Work task: Beginning with the first line of the data below, reproduce every line unchanged, ending with the line that holds "N 4.391 2.735 13.653".

Dataset entries:
++++++

Relaxed structures: GeSiN2O

Films of GeSiN2O with (010) faces were cut to different thicknesses. Each has the bulk's composition, and bare surfaces. Indices refer to the conventional cell of the ordered crystal (Cc). The in-plane lattice was held at the bulk's, and all atoms relaxed.

The (010) surface of GeSiN2O (Cc), 5.6 Å film, relaxed in PBEsol (VASP):
20
Lattice="4.9908 0 0 -0.1102 9.1475 0 0 0 17.3465" pbc="T T F"
N 1.802 1.914 6.544
N 1.851 7.298 6.501
O 4.037 9.099 6.575
Ge 3.425 1.534 6.935
Si 3.381 7.646 6.917
O 1.358 4.511 7.474
Ge 1.106 6.239 7.721
Si 1.167 2.922 7.766
N 4.313 6.631 7.901
N 4.476 2.519 8.026
N 1.981 2.519 9.32
N 1.817 6.631 9.445
Si 3.663 2.922 9.58
Ge 3.601 6.239 9.625
O 3.854 4.511 9.873
Ge 0.93 1.534 10.411
Si 0.886 7.646 10.429
N 4.297 1.914 10.803
N 4.346 7.298 10.845
O 1.541 9.099 10.771

The (010) surface of GeSiN2O (Cc), 8.5 Å film, relaxed in PBEsol (VASP):
30
Lattice="4.9908 0 0 -0.1102 9.1475 0 0 0 20.1691" pbc="T T F"
N 1.783 1.908 6.54
N 1.841 7.309 6.516
O 4.033 9.102 6.54
Ge 3.401 1.518 6.927
Si 3.367 7.667 6.925
O 1.281 4.518 7.375
Ge 1.101 6.242 7.733
Si 1.15 2.935 7.751
N 4.31 6.678 7.935
N 4.459 2.509 8.012
N 1.946 2.644 9.312
Si 3.638 2.954 9.503
N 1.775 6.49 9.463
Ge 3.569 6.199 9.575
O 3.996 4.507 9.875
O 1.446 9.081 10.294
Ge 1.128 1.626 10.594
N 4.326 1.916 10.706
Si 1.088 7.528 10.666
N 4.387 7.217 10.857
N 1.869 2.104 12.234
N 1.909 7.083 12.157
Ge 3.651 1.669 12.436
Si 3.591 7.509 12.418
O 3.721 9.092 12.794
Si 0.927 3.093 13.244
Ge 0.85 6.092 13.242
O 1.593 4.529 13.629
N 4.223 6.482 13.629
N 4.391 2.735 13.653

The (010) surface of GeSiN2O (Cc), 11.3 Å film, relaxed in PBEsol (VASP):
40
Lattice="4.9908 0 0 -0.1102 9.1475 0 0 0 22.9917" pbc="T T F"
N 1.778 1.908 6.549
N 1.834 7.302 6.502
O 4.022 9.103 6.521
Ge 3.394 1.514 6.932
Si 3.358 7.669 6.911
O 1.256 4.516 7.365
Ge 1.092 6.242 7.724
Si 1.142 2.936 7.757
N 4.304 6.689 7.926
N 4.456 2.489 8.028
N 1.939 2.662 9.32
Si 3.629 2.967 9.503
N 1.767 6.487 9.454
Ge 3.557 6.197 9.556
O 4.002 4.517 9.842
O 1.387 9.089 10.194
Ge 1.127 1.633 10.597
Si 1.081 7.541 10.644
N 4.326 1.958 10.731
N 4.383 7.206 10.843
N 1.888 7.206 12.149
N 1.831 1.958 12.261
Si 3.577 7.541 12.347
Ge 3.622 1.633 12.395
O 3.882 9.089 12.798
O 1.506 4.517 13.149
Ge 1.062 6.197 13.436
Si 1.133 2.967 13.488
N 4.262 6.487 13.538
N 4.434 2.662 13.671
N 1.961 2.489 14.964
N 1.808 6.689 15.065
Si 3.637 2.936 15.234
Ge 3.587 6.242 15.267
O 3.751 4.516 15.627
Ge 0.899 1.514 16.06
Si 0.862 7.669 16.08
N 4.273 1.908 16.442
N 4.329 7.302 16.49
O 1.526 9.103 16.471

++++++

Response box:
Relaxed structures: GeSiN2O

Films of GeSiN2O with (010) faces were cut to different thicknesses. Each has the bulk's composition, and bare surfaces. Indices refer to the conventional cell of the ordered crystal (Cc). The in-plane lattice was held at the bulk's, and all atoms relaxed.

The (010) surface of GeSiN2O (Cc), 5.6 Å film, relaxed in PBEsol (VASP):
20
Lattice="4.9908 0 0 -0.1102 9.1475 0 0 0 17.3465" pbc="T T F"
N 1.802 1.914 6.544
N 1.851 7.298 6.501
O 4.037 9.099 6.575
Ge 3.425 1.534 6.935
Si 3.381 7.646 6.917
O 1.358 4.511 7.474
Ge 1.106 6.239 7.721
Si 1.167 2.922 7.766
N 4.313 6.631 7.901
N 4.476 2.519 8.026
N 1.981 2.519 9.32
N 1.817 6.631 9.445
Si 3.663 2.922 9.58
Ge 3.601 6.239 9.625
O 3.854 4.511 9.873
Ge 0.93 1.534 10.411
Si 0.886 7.646 10.429
N 4.297 1.914 10.803
N 4.346 7.298 10.845
O 1.541 9.099 10.771

The (010) surface of GeSiN2O (Cc), 8.5 Å film, relaxed in PBEsol (VASP):
30
Lattice="4.9908 0 0 -0.1102 9.1475 0 0 0 20.1691" pbc="T T F"
N 1.783 1.908 6.54
N 1.841 7.309 6.516
O 4.033 9.102 6.54
Ge 3.401 1.518 6.927
Si 3.367 7.667 6.925
O 1.281 4.518 7.375
Ge 1.101 6.242 7.733
Si 1.15 2.935 7.751
N 4.31 6.678 7.935
N 4.459 2.509 8.012
N 1.946 2.644 9.312
Si 3.638 2.954 9.503
N 1.775 6.49 9.463
Ge 3.569 6.199 9.575
O 3.996 4.507 9.875
O 1.446 9.081 10.294
Ge 1.128 1.626 10.594
N 4.326 1.916 10.706
Si 1.088 7.528 10.666
N 4.387 7.217 10.857
N 1.869 2.104 12.234
N 1.909 7.083 12.157
Ge 3.651 1.669 12.436
Si 3.591 7.509 12.418
O 3.721 9.092 12.794
Si 0.927 3.093 13.244
Ge 0.85 6.092 13.242
O 1.593 4.529 13.629
N 4.223 6.482 13.629
N 4.391 2.735 13.653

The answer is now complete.